In the post-September 11 world, we can forget about all of the subsidies the administration's plan would provide to increase electricity production. The market reaction to the short-term California shortage last summer--enough new capacity to produce a glut of electricity and a price collapse--shows that this is an area the government had best leave to the market. Besides, few generating plants any longer rely on oil as a fuel. The supply of natural gas can also be left to market forces: It is extraordinarily responsive to price changes, as the spurt in drilling when prices rose clearly demonstrates.

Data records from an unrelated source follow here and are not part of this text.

Output of a DFT surrogate for known or invented materials.

Q: What does ML-HSE06 give for the (010) surface plane of ZnP6ON10 in #12 (from the bulk band edges)?
A: The ionization potential is 7.26 eV.

Q: What does ML-r2SCAN+rVV10 give for Hf32.2Zr7.1O25.5N35.3 glass (remark: a learned potential made the glass)?
A: The per-atom formation energy is -2.54 eV atom⁻¹.

Task: estimate the ML-r2SCAN+rVV10 result for the (110) surface plane of SrSe in #225 (from the bulk band edges).
Answer: ionization potential 4.85 eV

Q: What does ML-r2SCAN give for the (001) surface plane of Hf7Si6IrI2O28 in #4?
A: The specific surface energy is 0.80 J m⁻².

Q: What does ML-HSE06 give for Na2RbYBr6 in #146?
A: The estimated band gap is 5.75 eV.

Task: estimate the ML-r2SCAN, from the Fermi surface result for ZrPtGa in P-6m2.
Answer: mean plasma frequency 4.87 eV

Q: What does ML-HSE06 give for ZnBeI4 in #23?
A: The estimated band gap is 4.14 eV.

Q: What does ML-r2SCAN give for Sr6Ca3Mg3Al2P10 in #2?
A: The valence-band hole effective mass is 0.96 mₑ.

Q: What does ML-r2SCAN+rVV10 give for Ag8Rh7AsS16 in #8?
A: The shear modulus G is 22.8 GPa.

Task: estimate the ML-r2SCAN result for a neutral O vacancy in Na7V8O24 in P2 (O-rich).
Answer: formation energy -0.16 eV

Task: estimate the ML-r2SCAN, quasi-harmonic to first order result for Ba4Bi25O40 in #10.
Answer: r²SCAN orientation-averaged coefficient of linear thermal expansion at 300 K 12.0 ppm/°C

Q: What does ML-r2SCAN+rVV10 give for Y23.4Hf15.6O50.7N10.4 glass (remark: a learned potential made the glass)?
A: The mass density is 6.91 g/cm3.

Task: estimate the ML-r2SCAN result for Tb5Ag2Bi in #140 (remark: 4f levels left out).
Answer: estimated band gap 0.00 eV

Q: What does ML-r2SCAN+rVV10 give for the Ir (111)/K2Se (111) interface (remark: this method failed a lab check)?
A: The work of separation W_sep is 0.65 J m⁻².

Q: What does ML-r2SCAN give for non-crystalline zirconium-aluminum-phosphorus (72 at.% Zr, 6 at.% Al and 22 at.% P) (remark: a learned potential made the glass)?
A: The mass density is 6.04 g/cm3.

Task: estimate the ML-HSE06 result for the (10-12) surface plane of Be5Zn3Cd2Se10 in #164 (from the bulk band edges).
Answer: ionization potential 5.96 eV

Task: estimate the ML-r2SCAN+rVV10 with HSE06 band edges result for a Ni (001)/CaTiO3 (100) stack.
Answer: φ_Bn 0.25 eV

Task: estimate the ML-r2SCAN result for Ho3Au3Sb4 in I-43d (temperature: 300).
Answer: isotopically pure average lattice thermal conductivity at 300 K (r2SCAN, BTE) 1.26 W/m-K

Q: What does ML-HSE06 + spin-orbit coupling give for the InAs/AlGaAs (Al content 87.5%) heterojunction, coherently strained to (001)-oriented GaAs (remark: this method failed a lab check)?
A: The ΔE_c (Al0.875Ga0.125As relative to InAs) is 0.83 eV.

Task: estimate the ML-HSE06 result for GaTlU2O8 in I-4.
Answer: estimated band gap 2.80 eV

Task: estimate the ML-r2SCAN with HSE06 band edges result for the ZrCr2/CdS (0001) interface (remark: this method failed a lab check).
Answer: φ_Bn -0.28 eV

Task: estimate the ML-HSE06 result for SnTa4Nb4O21 in #13.
Answer: high-frequency dielectric constant 5.02

Task: estimate the ML model of a dielectric-dependent hybrid + spin-orbit coupling result for the β-Al0.25In0.5Ga1.25O3/β-Al0.75In0.5Ga0.75O3 heterojunction, coherently strained to (010)-oriented β-Al0.5Ga1.5O3 (remark: this method failed a lab check).
Answer: ΔE_c (β-Al0.75In0.5Ga0.75O3 relative to β-Al0.25In0.5Ga1.25O3) 0.27 eV

Q: What does ML-r2SCAN give for Ti7MnGe3O22 in #38 (at T = 300 K)?
A: The lattice contribution to thermal conductivity in the isotopically pure limit is 9.7 W/m-K.

Task: estimate the ML-HSE06 + spin-orbit coupling result for In0.0625Al0.9375N/In0.125Al0.5Ga0.375N on AlN(10−10) (remark: this method failed a lab check).
Answer: ΔE_c (In0.125Al0.5Ga0.375N relative to In0.0625Al0.9375N) -0.76 eV

Task: estimate the ML-r2SCAN result for crystalline HfMoC2/HfO2, interfacial oxygen 2 nm⁻² (remark: a learned potential made the glass; this method failed a lab check).
Answer: gate electrode EWF 4.22 eV

Q: What does ML-r2SCAN+rVV10 give for LaSc(BO3)2 in #2?
A: The valence-band hole effective mass is 2.53 mₑ.

Q: What does ML-PBEsol give for Mg10MnPd12Rh in #139?
A: The room-temperature resistivity is 7.4 micro-ohm cm.

Q: What does ML-r2SCAN give for the La3Sn7/CdZnTe2 (001) interface?
A: The interface energy is -0.44 J m⁻².

Task: estimate the ML-r2SCAN result for NiSc4N3 in #99.
Answer: shear modulus G 110 GPa

Task: estimate the ML-r2SCAN with HSE06's shift result for Zr-Ca-Zn-Na-O glass (cation ratio Zr:Ca:Zn:Na = 58:18:12:12) (remark: a learned potential made the glass; this method failed a lab check).
Answer: estimated Tauc gap 5.15 eV

Task: estimate the ML-r2SCAN result for Ti3Al14In3Au4 in #5.
Answer: ħω_p 2.90 eV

Oil is where the rubber hits the road in terms of national security. As far ahead as we can see, it is oil, refined into gasoline, that will keep the wheels of the economy turning. Nuclear can substitute for coal, and natural gas for both and for oil in stationary uses--like power generators--but it's safe to assume that engines that run on something other than gasoline will not be significant for a good long while. And this irreplaceable gasoline accounts for about 45 percent of all our oil consumption.

Those who think that we can reduce our dependence on the Saudi royals should think again. Sure, it is a good idea to increase the pace at which we develop our own reserves. But consider the possible contribution of the much-contested Arctic National Wildlife Refuge (ANWR). The best guess is that there are some 10.3 billion barrels of reserves to be had there and in abutting state and native lands, of which the pessimists guess about 4 billion are recoverable at today's prices, a figure that optimists would double. Applying a variety of rule-of-thumb estimates about how much can be produced and shipped in any year from a field that size, Howard Gruenspecht, resident scholar at Resources for the Future, estimates that at prices of around $20 per barrel we would get maybe one million barrels per day from ANWR. And that won't be until somewhere between 2010 and 2020, even if Congress acts promptly to open the area to drilling. By then, our consumption of oil, now running at about 19 million barrels daily, will have increased by a good bit more than what we will be getting from ANWR.

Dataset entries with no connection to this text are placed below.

Within ML-r²SCAN+rVV10 with HSE06 band edges, the VS2/single-layer ZrS3 contact (remark: this method failed a lab check) is found to have an n-type Schottky barrier of 0.95 eV.
Within ML-r²SCAN+rVV10 with HSE06 band edges, the graphite/single-layer MoSi2N4 contact (remark: this method failed a lab check) is found to have an n-type Schottky barrier of 0.98 eV.
the Cu(110)/single-layer PdSe2 contact was studied in ML-r²SCAN+rVV10 with HSE06 band edges (remark: this method failed a lab check), where its n-type Schottky barrier equals 0.87 eV.
Within ML-r²SCAN+rVV10 with HSE06 band edges, the Zn(10-10)/single-layer GaS contact (remark: this method failed a lab check) is found to have an n-type Schottky barrier of 0.74 eV.
the Cu(100)/single-layer InSe contact was studied in ML-r²SCAN+rVV10 with HSE06 band edges (remark: this method failed a lab check), where its n-type Schottky barrier equals 0.23 eV.
Within ML-r²SCAN+rVV10 with HSE06 band edges, the Ru(11-20)/single-layer MoSSe (S side down) contact (remark: this method failed a lab check) is found to have an n-type Schottky barrier of 0.85 eV.
Within ML-r²SCAN+rVV10 with HSE06 band edges, the Cu3Au(111)/single-layer WSSe (Se side down) contact (remark: this method failed a lab check) is found to have an n-type Schottky barrier of 0.91 eV.
Within ML-r²SCAN+rVV10 with HSE06 band edges, the TiN(100)/single-layer SnS2 contact (remark: this method failed a lab check) is found to have an n-type Schottky barrier of 0.13 eV.
the TiN(110)/single-layer ZrS3 contact was studied in ML-r²SCAN+rVV10 with HSE06 band edges (remark: this method failed a lab check), where its n-type Schottky barrier equals 0.20 eV.
the HfN(100)/single-layer MoSSe (S side down) contact was studied in ML-r²SCAN+rVV10 with HSE06 band edges (remark: this method failed a lab check), where its n-type Schottky barrier equals 0.36 eV.
the Ag(111)/single-layer WSSe (Se side down) contact was studied in ML-r²SCAN+rVV10 with HSE06 band edges (remark: this method failed a lab check), where its n-type Schottky barrier equals 0.70 eV.
Within ML-r²SCAN+rVV10 with HSE06 band edges, the Au(111)/single-layer WSSe (S side down) contact (remark: this method failed a lab check) is found to have an n-type Schottky barrier of 0.62 eV.
Within ML-r²SCAN+rVV10 with HSE06 band edges, monolayer GeS on Ni(100) (remark: this method failed a lab check) is found to have an n-type Schottky barrier of 0.88 eV.
the Rh(100)/single-layer PdSe2 contact was studied in ML-r²SCAN+rVV10 with HSE06 band edges (remark: this method failed a lab check), where its n-type Schottky barrier equals 0.97 eV.
monolayer BiOI on AuAl2(111) was studied in ML-r²SCAN+rVV10 with HSE06 band edges (remark: this method failed a lab check), where its n-type Schottky barrier equals -0.55 eV.
Within ML-r²SCAN+rVV10 with HSE06 band edges, the RuAl(110)/single-layer h-BN contact (remark: this method failed a lab check) is found to have an n-type Schottky barrier of 3.05 eV.
the Ru(0001)/single-layer ZrNCl contact was studied in ML-r²SCAN+rVV10 with HSE06 band edges (remark: this method failed a lab check), where its n-type Schottky barrier equals 0.10 eV.
Within ML-r²SCAN+rVV10 with HSE06 band edges, monolayer MoTe2 on Ti3C2Cl2 (remark: this method failed a lab check) is found to have an n-type Schottky barrier of 0.88 eV.
Within ML-r²SCAN+rVV10 with HSE06 band edges, monolayer PdSe2 on Re(10-10) (remark: this method failed a lab check) is found to have an n-type Schottky barrier of 1.26 eV.
the TiSe2/single-layer SnSe contact was studied in ML-r²SCAN+rVV10 with HSE06 band edges (remark: this method failed a lab check), where its n-type Schottky barrier equals 1.54 eV.
Within ML-r²SCAN+rVV10 with HSE06 band edges, the Pt(100)/single-layer GeSe contact (remark: this method failed a lab check) is found to have an n-type Schottky barrier of 0.82 eV.
the As(0001)/single-layer BiOBr contact was studied in ML-r²SCAN+rVV10 with HSE06 band edges (remark: this method failed a lab check), where its n-type Schottky barrier equals -0.14 eV.
the TiS2/single-layer WSSe (S side down) contact was studied in ML-r²SCAN+rVV10 with HSE06 band edges (remark: this method failed a lab check), where its n-type Schottky barrier equals 1.69 eV.
the Sb(01-12)/single-layer SnS contact was studied in ML-r²SCAN+rVV10 with HSE06 band edges (remark: this method failed a lab check), where its n-type Schottky barrier equals 1.06 eV.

That doesn't mean that we shouldn't do all that we can, consistent with a market-based environmental policy, to increase domestic production. And we should of course diversify our supply sources, especially if we can persuade neighboring Mexico to allow us to invest in its oil industry, which is now a state-run morass so short of capital that it has allowed its known reserves to fall in half in the past decade.

But in the end, there is almost nothing that we can do on the supply side that will enable us not to care about the future of Saudi Arabia. Nor is there much relief in prospect on the demand side. Gruenspecht, who has more data about the oil demand and supply situation at his fingertips than any other expert, has run through some interesting calculations about the savings to be had by mandating tighter fuel efficiency standards, one of the centerpieces of any conservation program.

There are some 200 million cars and light trucks (the latter include SUVs, minivans, and pick-ups) on America's roads, with an average life of roughly 15 years. Vehicles seven years old or newer account for about half of all the vehicle miles traveled in any year. This means that eight years down the road, any tightening of standards now will still be affecting only half of the miles being driven. Only new vehicles, of which there are some 16 million produced in any year, would be subject to tighter efficiency standards, and not immediately, since those new standards would have to be phased in to give manufacturers time to adjust. Do some quick arithmetic and it turns out that a 25 percent increase in efficiency standards phased in over five years, now set at 27.5 miles for cars and 20.7 miles for light trucks, would, in a little over a decade, reduce consumption by a bit more than one million barrels per day. The full effect, which would not be felt until two decades from now, would be twice as large.

Throw into the policy mix Gruenspecht's pet program--auto insurance rates that reflect miles driven rather than being set without reference to how often you expose yourself and your vehicle to insured risk--and a 50 cent per gallon tax on gasoline, and you will reduce consumption immediately, but not by enough to change the hard fact of our dependence on Saudi oil. "It is hard to imagine that the world would be in good shape without Saudi Arabia," concludes Gruenspecht.

This leaves us with very few options. We can continue to ignore the Saudis' support of terrorists, and remain guarantors of the regime's survival, not abandoning it as we did the shah in Iran when the mullahs took over. We can, of course, throw in a bit of exhortation about democratic reforms, to which the response will undoubtedly be that such a path was what led the shah to his hasty exit. Asked some years ago what our energy policy is, I replied "aircraft carriers." That is as good a description as any of our present predicament. And it is about all we have to rely on at the moment.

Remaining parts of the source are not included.